Friday 15 January 2016

Lords of the Horizons - Jason Goodwin


Turning, unusually, to a little non-fiction for the sake of educating myself a little on the middle east. Today's talk of 'caliphates' plus the reading of Louis De Berneire's Birds Without Wings (2004) led me to want to know more about the forgotten 'great empire' - the Ottoman.



To most history scholars, such as myself, the curriculum seems to almost literally skirt around The Ottoman Empire. I did the usual Plantagenet's,Tudors, Stuarts etc. Modern European up to the end of WW1. The Ottoman Empire was a part of all that history, and yet was barely mentioned.

So this book is fantastic at filling in some of the gaps. Did you wonder why there were Muslims in Bosnia during the Yugoslav civil war? - here's the answer. What exactly is a caliphate, and why doesn't it exist any more? What was the whole schism between Sunni and Shia Muslims about? Why did we lose the crusades? Why are Turks called Turks when the Turkmen (and Turkmenistan) are somewhere else? What happened to the Mongol hoards and the Huns are their ravaging? Why did Byzantium become Constantinople and then Istanbul?
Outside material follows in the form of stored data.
| compound | system | method | remark | result |
|---|---|---|---|---|
| pristine (010) facet of β-phase Ga2O3 | surface O atom (bonded to 4 Ga; 1.6 Å below the adsorbate-free surface's top heavy atom) beside reacted EtSH (split into C2H5S (on Ga) and H (on O)), surface coverage 0.73 nm⁻² | r²SCAN+rVV10 | the surface is metastable, as it has a lower form; other products may be lower | shortest O–Ga bond length 1.92 Å; maximum O–Ga bond length 2.12 Å |
| pristine surface of amorphous InGaZnO4 | surface O atom (bonded to 2 Ga, and to In of the adsorbate; 0.3 Å below the adsorbate-free surface's top heavy atom) beside intact adsorbed (3-dimethylaminopropyl)dimethylindium, surface coverage 0.86 nm⁻² | r²SCAN+rVV10 | one small patch, and a learned potential made the glass; partly dissociated, with a bond stretched by over 18%; at best metastable, as a reacted form is lower | shortest O–Ga bond length 1.82 Å; maximum O–Ga bond length 2.06 Å; bond length between surface O and adsorbate In 2.09 Å |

- η-AuSn4 (space group Ccce), +6.75% shear strain between [100] and [010]: DFT-r2SCAN density of states within about 0.2 eV of the Fermi energy 0.390 states/eV per atom, τ 0.842 GPa
- Ti5Al (space group Cmmm), +1.6% biaxial strain in the (001) plane: DFT (LDA) (remark: doubtful: the average over energy may be far from the value at the Fermi level itself, and can even change the other way) density of states within about 0.2 eV of the Fermi energy 1.343 states/eV per atom
- SrO4 (space group P2/m): rev-vdW-DF2 density of states within about 0.2 eV of the Fermi energy 1.218 states/eV per atom
- ordered Cd0.5Zn0.5Te (space group P4/mmm): DFT-PBEsol density of states within about 0.2 eV of the Fermi energy 0.495 states/eV per atom, average electron speed at the Fermi level 5.397 10⁵ m/s, G_VRH 23.01 GPa, modulus of elasticity (Hill average) 61.17 GPa, elastic stiffness constant C11 90.01 GPa, elastic stiffness constant C12 51.96 GPa
- SrNiRuGe2 (space group I-4m2), -1.6% biaxial strain in the (100) plane: vdW-DF-cx density of states within about 0.2 eV of the Fermi energy 0.384 states/eV per atom
- Sc4SnGeSe2 (space group P2/m): AM05 density of states within about 0.2 eV of the Fermi energy 0.304 states/eV per atom
- CaIrGaSn (space group Cmc2_1), at 0.5 GPa: DFT-HSE06 density of states within about 0.2 eV of the Fermi energy 0.368 states/eV per atom
- Ti2TaSn (space group P4_2/mmc), +2% biaxial strain in the (001) plane, other dimensions held: DFT-PBEsol density of states within about 0.2 eV of the Fermi energy 1.679 states/eV per atom, E_strain 14.65 meV/atom, half-trace of the in-plane stress tensor (compression negative) 6.182 GPa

rev-vdW-DF2 run on GaB3N3P(11-20) surface in P3m1, 4.3 Å thick film finished: electron affinity = 4.8 eV
r2SCAN run on CaAu2Ge2 in I4/mmm, substitutional Al impurity at the Ge site, substituted fraction x = 1/10 finished: lattice constant a = 4.450 Å, lattice constant c = 10.31 Å, mean distance from the doped site to its 5 nearest neighbours = 2.514 Å, change in volume per atom = -0.169 %
HSE06 run on SrAg8Ga4 in C2/m, neutral vacancy on the Ag sublattice (14-fold site), supercell size: 26 atoms, reference: pure elements (remark: doubtful: it includes the strain energy of another functional's geometry) finished: formation energy = 0.6 eV
r2SCAN run on Ag5Pb2O6 in P-31m, substitutional Cl impurity at the O site, substituted fraction x = 1/12 finished: density of states within about 0.4 eV of the Fermi level = 0.082 states/eV per atom
PET-OMat-S (machine-learned potential) run on ordered PbSe0.25Te0.75 in Pm, substitutional Sn impurity at the Pb site (site 3 of 4), substituted fraction x = 1/16 finished: substitution energy = 0.3 eV
r2SCAN run on MgNi4O8 in R-3m, substitutional N impurity at the O site (3-fold site), substituted fraction x = 1/16 (remark: not the ground state; doubtful: the moment doesn't fit the electron count, so bands are partly filled on this k-mesh) finished: net spin moment of the cell = 4.388 μB, largest spin moment on one atom = 1.659 μB
HSE06 run on ZrCoSi(100) surface in P4/nmm, 13.0 Å thick film finished: density of states within about 0.2 eV of the Fermi level = 0.410 states/eV per atom
r2SCAN+rVV10 run on MnNiCu2(100) surface in I-4m2, 5.4 Å thick film finished: largest spin moment on one atom = 4.222 μB
r2SCAN run on Rh8Sn in I4/mmm finished: calculated band gap = 0.0 eV
PBEsol run on Zr4AuGaN2 in P-6m2, (11-20) surface, 4.9 Å film finished: surface energy = 1.9 J/m²
HSE06+D3(BJ) run on VSnPtSe6 in Cm, 2D slab, 2 layers thick finished: electron affinity = 5.8 eV
r2SCAN run on AgGaTe2 in P21/c finished: calculated smallest direct gap = 0.895 eV [measured: AgGaTe2 (chalcopyrite, I-42d): band gap = 1.35 eV]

Its all here, and, as such I feel a great gap in my education has been filled. I also know the difference between a sultan, bey, vizier, pasha and a khan - and I can feel smug in this at least until my rubbish memory decides to throw this knowledge away.

So, all that is good. But this book isn't perfect. Firstly there are 2 mistakes that are entirely down to the publisher:

1) The map at the front is a disaster. It just doesn't work. The shading is awful. It's way too ambitious.

2) The timeline and the glossary are at the back. Well, I'm sorry guys but I read this book in the old fashioned "start to finish" method. I almost spilled my latte when I finished, turned the page and found all this great information that would have REALLY helped my understanding.

OK, that's kicked the publisher. Should I kick the author? On balance, no. Some reviewers do pick up on the inconsistencies in dates and the fact that this history does not follow a fixed timeline, but for me these are trifles. The author obviously has a huge amount of knowledge and could fill 10 more books - this is the skimming primer of absolutely everything. No go read the detail.

Is this a good read? It's tough sometimes, but I found it really rewarding. Better to know a little about what others' histories than nothing at all.

Thursday 7 January 2016

Life After Life - Kate Atkinson


















More ambitious than any of her excursions since Days in the Museum, there were maybe too many coils in the serpent, and they failed to divert the readers' attention from the Grandfather Paradox - which, of course trips so many up (see Doctor Who almost every Saturday night).


All that said, and this book has had a load of criticism, the characters are as good as any she has written and you do genuinely start caring for their wellbeing ( or "wellbeings" - there are several for everyone as Atkinson plays with time). And I am very glad that her next offering will pick up where this one has left off - the lady's on a path and is not, it seems for turning.

Angela Carter - The Bloody Chamber

My second Angela Carter book is this delightful set of short stories, loosely based on fairy stories, but given a very adult upgrade.


Somewhere in the centre of the book I got a little bogged down with a few similar werewolf / Red Riding Hood stories, but don't let that put you off. The first story - The Bloody Chamber of the title -  will live (somewhat disturbingly) with you for a long time. Well worth the cost by itself. Other gems include the Tiger's Bride (an twist in the literal tail), and an evil Puss in Boots.

I am not entirely sure what this tells us about 'feminist writer' Carter, except that playfulness, love of the earthy and ability to write beautifully all shine through again. There seems little or not attempt to place a feminist undertone into the proceedings, and, indeed, the female victims are never saved the final coup de grace from the evil misogynist villains.

Also, several of the stories have a sensual, even erotic, theme, which does not look to supplant the usual male / female roles and imagery with anything revolutionary. And if you think it is coming in "The Lady of the House of Love" , in which a vampires lures a virgin soldier to her room, well.. no, I'm not going to spoil it for you.

Do these new fairy tales reinterpret the roles of women? No. But this is far from a traditional telling.